In fact, the W3C will hold a Web of Things meeting Jan. 26 through 28 in Nice, France, at which attendees will stage a plugfest; participate in open discussions; and break into groups to prepare a charter on standardization, talk about use cases and requirements, and set plans for technology surveys, said Dave Raggett, technical lead on the web of things for W3C.

In late December as this story was being reported on and written, W3C was still registering people for the event. But Raggett said that the group’s last plugfest, in Sapporo, Japan, involved 10 participants, including hardware and software suppliers. That effort, he said, was focused on controlling a light; security will be the focus of the Nice plugfest.

The overall goal of the W3C Web of Things effort, he said, is to create a platform of platforms. That will involve enabling servers how to communicate and share metadata with one another, he said. And that will require W3C participants to first identify what kind of metadata needs to be standardized. Say a thermometer rises above a threshold, he said, you need a way to express these data models. From the application script you have a software object that has a property, like the temperature, so that’s data model, he said.

Such an application would also involve the temperature sensor, he said, but you have to decide what it is measuring and in what units (Celsius or Farhenheit) it will provide those measurements. Then there are the issues of how to authenticate the devices, what methods to use to let the sensors sleep when not in use and wake up when they are needed, and what protocols to support. W3C has been running a Web of Things interest group since the beginning of 2015, and a Web of Things working group will be formed within W3C in 2016.

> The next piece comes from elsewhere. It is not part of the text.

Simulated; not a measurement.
{"material": "Fd-3m ZnRh₂O₄(100) on Cmcm SnSe(010)", "family": "junctions of semiconductors and insulators", "design": {"substrate": "SnSe Cmcm", "film": "ZnRh2O4", "fit": 1}, "method": "One abrupt interface between two stoichiometric slabs in vacuum, at 0 K, with the film strained to the substrate. Indices are on the axes of each space group's standard setting. Each crystal was relaxed beforehand in r²SCAN+rVV10 in VASP. The learned potential PET-MAD ranked its faces and endings, and with D3 chose the arrangement, and but for magnetic metals and some other magnets set the film's thinning and inner displacements and each slab's far face, which DFT holds as they are. r²SCAN+rVV10 in our DFT code (PAW, 480 eV, dipole correction) relaxed up to 6 Å on each side of the interface, and the same atoms of each slab alone, for up to three pairs of endings. The values are those of the pair with the highest work of separation less the cost of its two cuts, which is the potential's less what the bare slabs gain in DFT. Band edges are those of the unstrained bulk crystals in HSE06, plus any spin–orbit shift from r²SCAN in VASP, lined up by the atoms' potentials in each slab's middle, and followed to the interface along any field there.", "check_against_measurements": {"summary": "The valence offsets were compared with published measurements on 103 pairs, whatever face was measured, and the conduction offsets on 40, many of them derived from measured gaps. They were 0.91 and 0.93 eV off (root mean square). Half of the valence offsets were within 0.38 eV, but 19 missed by over 1 eV, and the worst by 3.9 eV. Sorted afterwards, those with a face that is said to be made neutral by a partly filled plane, or with a warning of a field, did no better than predicting no change, and those with a gap of over 6 eV were about 1.2 eV off. The work and the dipole are unchecked. About a fifth of the library was added after this comparison: most of its magnets, ordered alloys and semimetals, every crystal of over 24 atoms, and those with Pr, Nd or a noble gas.", "properties": {"valence offset": {"bar": "missed, with a mean error in a change of 0.92 eV, against a bar of 0.35 and 1.76 for predicting no change", "least_change_taken_as_resolved": "0.95 eV"}, "conduction offset": {"bar": "missed, with a mean error in a change of 0.70 eV, against a bar of 0.35 and 1.42 for predicting no change", "least_change_taken_as_resolved": "0.95 eV"}}}, "known_limit": "Our DFT code often warns that a k-mesh, which is shifted off Γ, lacks the crystal's symmetry. For 107 bulk crystals with that warning, the HSE06 gaps were within 0.1 eV of VASP's. Its effect on the slabs is untested.", "warnings": ["Nothing tests how far the two crystals would react in time, or whether this interface could be grown. Other faces, endings or oxygen contents can give very different values."], "caution": "Some of these results are doubtful; see the notes after them.", "substrate": {"formula": "SnSe", "space_group": "Cmcm", "lattice_lengths_A": [4.255, 11.738, 4.228], "face": "(010)", "cells_in_the_ending": 1, "outer_planes_before_relaxing": "SnSe, SnSe at 2.8 Å", "on_the_relaxed_bare_face": "each element's outermost atom lies at a depth of 0.0 Å for Sn and 0.3 Å for Se", "hse06_gap_eV": 0.49, "r2scan_rvv10_gap_without_spin_orbit_coupling_eV": 0.32, "spin_orbit_coupling_included": true, "bare_ionisation_energy_eV": 4.4, "bare_electron_affinity_eV": 3.92}, "film": {"formula": "ZnRh2O4", "space_group": "Fd-3m", "lattice_lengths_A": [8.506, 8.506, 8.506], "face": "(100)", "cells_in_the_ending": 1, "outer_planes_before_relaxing": "RhO₂, Zn at 1.1 Å, Rh₂O₄ at 2.2 Å (the cut goes through a plane of Rh₂O₄, and leaves it partly filled, with RhO₂)", "on_the_relaxed_bare_face": "each element's outermost atom lies at a depth of 0.0 Å for O, 0.3 Å for Rh and 1.4 Å for Zn", "note": "The lattice lengths are the unstrained crystal's, and the bare levels the strained film's.", "hse06_gap_eV": 2.93, "r2scan_rvv10_gap_without_spin_orbit_coupling_eV": 1.38, "spin_orbit_coupling_included": true, "bare_ionisation_energy_eV": 6.66, "bare_electron_affinity_eV": 3.72}, "fit": "1 cell of ZnRh₂O₄(100) on 2 of SnSe(010), with [01-1] along [101], in 36.0 Å² and 109 atoms; the film is strained by +0.1% and −0.6% in the plane and +0.3% along its normal", "values": {"valence_offset_eV": -1.51, "conduction_offset_eV": 0.94, "work_of_separation_J_per_m2": 1.64, "shortest_distance_across_A": 2.04, "interface_dipole_eV": 0.75, "alignment": "straddling (type I), with the lower conduction edge in SnSe and the higher valence edge in SnSe"}, "standard_errors": {}, "definitions": {"valence_offset_eV": "The film's valence edge less the substrate's.", "conduction_offset_eV": "The film's conduction edge less the substrate's.", "work_of_separation_J_per_m2": "The energy to part the interface into two relaxed slabs, with the film still strained.", "shortest_distance_across_A": "The shortest distance between an atom of the substrate and one of the film.", "interface_dipole_eV": "How far joining raises the film's levels against the substrate's, from where a common vacuum level puts them."}, "search": ["the learned potential PET-MAD, with D3's dispersion, relaxed 32 placings, and has a work of separation of 1.63 J/m² for this one", "SnSe ends, before relaxing and in one cell of its face, in SnSe, SnSe at 2.8 Å", "ZnRh₂O₄ ends, before relaxing and in one cell of its face, in RhO₂, Zn at 1.1 Å, Rh₂O₄ at 2.2 Å (the cut goes through a plane of Rh₂O₄, and leaves it partly filled, with RhO₂)"], "other_endings": [], "bonding": "shortest distance across 2.04 Å (O–Sn, the film's atom first); contacts within 1.17 times their covalent radii and 0.7 Å of both atoms' shortest: O–Sn 8.3 per nm² at 2.04–2.22 Å, Rh–Se 2.8 per nm² at 2.41 Å, Rh–Sn 2.8 per nm² at 2.84 Å, Zn–Sn 2.8 per nm² at 2.88 Å", "structure": {"cell_A": [[4.228, 4.255, 0.0], [-4.228, 4.255, 0.0], [0.0, 0.0, 60.48]], "symbols": "Sn Se Se Sn Sn Se Se Sn Sn Se Se Sn Sn Se Se Sn Sn Se Se Sn Sn Se Se Sn Sn Se Se Sn Sn Se Se Sn O Rh O Zn O O Rh Rh O O Zn O O Rh Rh O O Zn O O Rh Rh O O Zn O O Rh Rh O O Zn O O Rh Rh O O Zn O O Rh Rh O O Zn O O Rh Rh O O Zn O O Rh Rh O O Zn O O Rh Rh O O Zn O O Rh Rh O O Zn O Rh O", "substrate_atoms": 32, "positions_from_the_learned_potential_A": [[-3.31, 4.09, 7.21], [-1.04, 6.31, 7.46], [-3.16, 4.18, 9.92], [-1.21, 6.19, 10.16], [1.06, 2.13, 13.15], [-1.06, 4.26, 13.4], [1.06, 2.13, 15.86], [-1.06, 4.26, 16.1], [-3.17, 4.26, 19.02], [-1.06, 6.38, 19.27], [-3.17, 4.26, 21.73], [-1.06, 6.38, 21.97], [-0.52, 4.58, 24.93], [1.3, 6.49, 25.24], [-0.71, 3.96, 27.61], [-2.97, 5.16, 28.08], [0.92, 4.09, 7.21], [-1.04, 2.06, 7.46], [1.07, 4.18, 9.92], [-1.21, 1.94, 10.16], [1.06, 6.38, 13.15], [3.17, 4.26, 13.4], [1.06, 6.38, 15.86], [3.17, 4.26, 16.1], [1.06, 4.26, 19.02], [-1.06, 2.13, 19.27], [1.06, 4.26, 21.73], [-1.06, 2.13, 21.97], [3.85, 4.19, 24.69], [1.4, 1.94, 25.52], [3.1, 4.29, 27.47], [1.15, 4.81, 29.44], [1.5, 4.54, 53.27], [1.39, 6.34, 52.92], [-3.16, 3.88, 52.81], [1.86, 3.46, 51.82], [-1.17, 4.19, 50.9], [1.12, 6.5, 50.93], [-3.16, 4.3, 50.94], [-1.12, 2.2, 50.89], [3.24, 4.41, 50.78], [0.95, 2.1, 50.84], [-0.09, 5.31, 49.8], [-0.93, 2.12, 48.83], [-3.22, 4.44, 48.84], [1.09, 2.22, 48.77], [3.21, 4.35, 48.76], [-1.11, 6.57, 48.67], [1.16, 4.26, 48.67], [-2.09, 3.29, 47.7], [3.13, 4.27, 46.72], [1.17, 2.3, 46.72], [1.09, 4.35, 46.63], [-1.02, 6.48, 46.63], [-0.94, 4.43, 46.55], [1.02, 6.39, 46.55], [0.04, 1.15, 45.57], [-0.95, 6.39, 44.59], [1.02, 4.43, 44.59], [1.09, 6.47, 44.5], [-1.02, 4.35, 44.5], [-1.09, 2.3, 44.41], [-3.06, 4.26, 44.41], [2.15, 3.28, 43.43], [-1.1, 4.27, 42.46], [1.17, 6.56, 42.45], [-3.13, 4.35, 42.37], [-1.02, 2.22, 42.37], [3.28, 4.43, 42.28], [1.02, 2.14, 42.28], [0.04, 5.41, 41.3], [-0.95, 2.13, 40.32], [-3.2, 4.43, 40.32], [1.09, 2.22, 40.23], [3.21, 4.35, 40.23], [-1.09, 6.56, 40.15], [1.17, 4.26, 40.14], [-2.08, 3.28, 39.17], [3.13, 4.27, 38.19], [1.17, 2.3, 38.19], [1.09, 4.35, 38.1], [-1.02, 6.48, 38.1], [-0.94, 4.43, 38.01], [1.02, 6.39, 38.01], [0.04, 1.15, 37.03], [-0.95, 6.39, 36.05], [1.02, 4.43, 36.06], [1.09, 6.47, 35.97], [-1.02, 4.35, 35.97], [-1.09, 2.3, 35.88], [-3.06, 4.26, 35.88], [2.14, 3.28, 34.9], [-1.1, 4.26, 33.92], [1.18, 6.56, 33.92], [-3.14, 4.35, 33.85], [-1.01, 2.22, 33.83], [3.28, 4.45, 33.76], [1.03, 2.13, 33.68], [0.05, 5.38, 32.79], [-0.91, 2.08, 31.77], [-3.23, 4.39, 31.86], [1.14, 2.16, 31.62], [3.21, 4.25, 31.7], [-1.03, 6.51, 31.53], [1.14, 4.19, 31.62], [-2.17, 3.12, 30.83], [1.32, 2.4, 29.54], [-0.89, 7.21, 29.47], [-3.2, 3.53, 29.33]], "relaxed_positions_A": [[-3.31, 4.09, 7.21], [-1.04, 6.31, 7.46], [-3.16, 4.18, 9.92], [-1.21, 6.19, 10.16], [1.06, 2.13, 13.15], [-1.06, 4.26, 13.4], [1.06, 2.13, 15.86], [-1.06, 4.26, 16.1], [-3.17, 4.26, 19.02], [-1.06, 6.38, 19.27], [-3.17, 4.26, 21.73], [-1.06, 6.38, 21.97], [-0.49, 4.56, 25.01], [1.35, 6.5, 25.16], [-0.67, 4.07, 27.72], [-3.01, 5.21, 28.06], [0.92, 4.09, 7.21], [-1.04, 2.06, 7.46], [1.07, 4.18, 9.92], [-1.21, 1.94, 10.16], [1.06, 6.38, 13.15], [3.17, 4.26, 13.4], [1.06, 6.38, 15.86], [3.17, 4.26, 16.1], [1.06, 4.26, 19.02], [-1.06, 2.13, 19.27], [1.06, 4.26, 21.73], [-1.06, 2.13, 21.97], [3.85, 4.17, 24.71], [1.37, 1.95, 25.55], [3.05, 4.35, 27.46], [1.24, 4.9, 29.52], [1.49, 4.52, 53.24], [1.39, 6.32, 52.89], [-3.17, 3.87, 52.78], [1.85, 3.44, 51.79], [-1.18, 4.17, 50.87], [1.12, 6.49, 50.91], [-3.17, 4.28, 50.91], [-1.13, 2.19, 50.87], [3.23, 4.39, 50.76], [0.94, 2.08, 50.82], [-0.1, 5.3, 49.78], [-0.94, 2.1, 48.8], [-3.22, 4.43, 48.81], [1.08, 2.2, 48.74], [3.2, 4.33, 48.73], [-1.11, 6.55, 48.65], [1.16, 4.24, 48.65], [-2.09, 3.28, 47.68], [3.12, 4.25, 46.7], [1.16, 2.28, 46.7], [1.09, 4.33, 46.61], [-1.03, 6.46, 46.61], [-0.95, 4.41, 46.52], [1.01, 6.38, 46.52], [0.03, 1.14, 45.54], [-0.96, 6.37, 44.56], [1.02, 4.42, 44.56], [1.09, 6.46, 44.48], [-1.03, 4.33, 44.47], [-1.1, 2.29, 44.39], [-3.07, 4.24, 44.39], [2.15, 3.27, 43.41], [-1.1, 4.25, 42.43], [1.16, 6.54, 42.43], [-3.14, 4.33, 42.34], [-1.03, 2.2, 42.34], [3.28, 4.41, 42.25], [1.01, 2.12, 42.25], [0.03, 5.39, 41.28], [-0.96, 2.11, 40.3], [-3.21, 4.42, 40.3], [1.09, 2.2, 40.21], [3.2, 4.33, 40.21], [-1.1, 6.54, 40.12], [1.16, 4.24, 40.12], [-2.08, 3.27, 39.14], [3.12, 4.25, 38.16], [1.16, 2.28, 38.16], [1.09, 4.33, 38.07], [-1.03, 6.46, 38.08], [-0.95, 4.41, 37.99], [1.01, 6.38, 37.99], [0.03, 1.14, 37.01], [-0.96, 6.37, 36.03], [1.02, 4.42, 36.03], [1.09, 6.46, 35.94], [-1.03, 4.33, 35.94], [-1.1, 2.29, 35.85], [-3.07, 4.24, 35.85], [2.14, 3.26, 34.87], [-1.11, 4.24, 33.9], [1.16, 6.54, 33.9], [-3.15, 4.33, 33.82], [-1.02, 2.2, 33.8], [3.27, 4.43, 33.73], [1.02, 2.11, 33.67], [0.04, 5.36, 32.76], [-0.92, 2.08, 31.75], [-3.21, 4.36, 31.83], [1.14, 2.14, 31.61], [3.21, 4.24, 31.65], [-1.04, 6.49, 31.5], [1.13, 4.16, 31.61], [-2.17, 3.11, 30.76], [1.3, 2.36, 29.55], [-0.92, 7.21, 29.41], [-3.24, 3.59, 29.28]], "largest_force_eV_per_A": 0.04}, "notes_on_the_results": {"warnings": ["Alone, the slab of ZnRh₂O₄ has states deep in its gap, as a face that isn't fully reconstructed does. Its bare levels, the dipole and the work may therefore be far from a real surface's, and so may the line-up where the crystals hardly bond.", "The joined cell has rearranged, moving an atom of Se in SnSe by 3.2 Å and an atom of O in ZnRh₂O₄ by 1.5 Å, and another search could end elsewhere.", "The crystals have begun to react or mix, and the values include that. These atoms have lost at least half of their shortest bonds to their own crystal, and are bonded to the other: 1 Sn of SnSe (from Se to O)."]}, "run_times": ["structure search with the learned potential PET-MAD and D3 (109 atoms): 171 s on 16 vCPUs (AMD EPYC).", "r²SCAN+rVV10 potentials and edges of a bulk crystal in our DFT code, 2 runs (4 to 14 atoms): 6 to 10 s each on 16 vCPUs (AMD EPYC).", "HSE06 band edges of a bulk crystal in our DFT code, 2 runs (4 to 14 atoms): 9 to 31 s each on 16 vCPUs (AMD EPYC, Intel Xeon).", "r²SCAN+rVV10 relaxation of a slab in our DFT code, 3 runs (32 to 109 atoms): 67 to 1,107 s each on 16 vCPUs (Intel Xeon).", "r²SCAN+rVV10 single point of a slab in our DFT code, 3 runs (32 to 109 atoms): 50 to 520 s each on 16 vCPUs (Intel Xeon)."]}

Raggett said to expect the group to publish a use case requirements study in the first quarter of this year, and come out with initial drafts of standards sometime in 2016. W3C, he added, has been collaborating with other industry groups such as ETSI and OneM2M, has been talking with the Industrial Internet Consortium, and hopes to work with the Open Internet Consortium. He said that while some groups have already been working on IoT standards to address fragmentation, most of that work to date has been on low-level connectivity type things as opposed to things at the information level, at which the real value of IoT exists.

Participants of W3C’s Web of Things effort include such notable companies as AT&T, Avaya, Fujitsu, Google, Mitsubishi Electric, Nokia, Oracle, and Vodafone. While standards and other industry groups are working to bring things together, companies like wot.io (a subsidiary of InterDigital Communications) already offer solutions that allow for integration among various IoT components.

Mike Jeronis, wot.io COO and founder, explained that his company has a data service exchange that is essentially middleware that enables different IoT platforms to talk to one another and to allow data to be processed by various analytics engines, databases, and other hardware and software resources. The wot.io solution is based on a serviceoriented architecture, has a flexible framework that lets it easily adapt to a variety of protocols (like CoAP, XMPP, etc.) and platforms (such as ARM mbed servers or standard or proprietary platforms), and leverages microservices to allow for scale. The company was part of a smart transportation demonstration involving delivery trucks in London. The demo, which was shared at Mobile World Congress in 2015, included the Stream Technologies platform, which connected to wot.io, which was integrated with an ARM mbed server.

“This market today is so fragmented,” said Jeronis, adding that wot.io helps bring it together.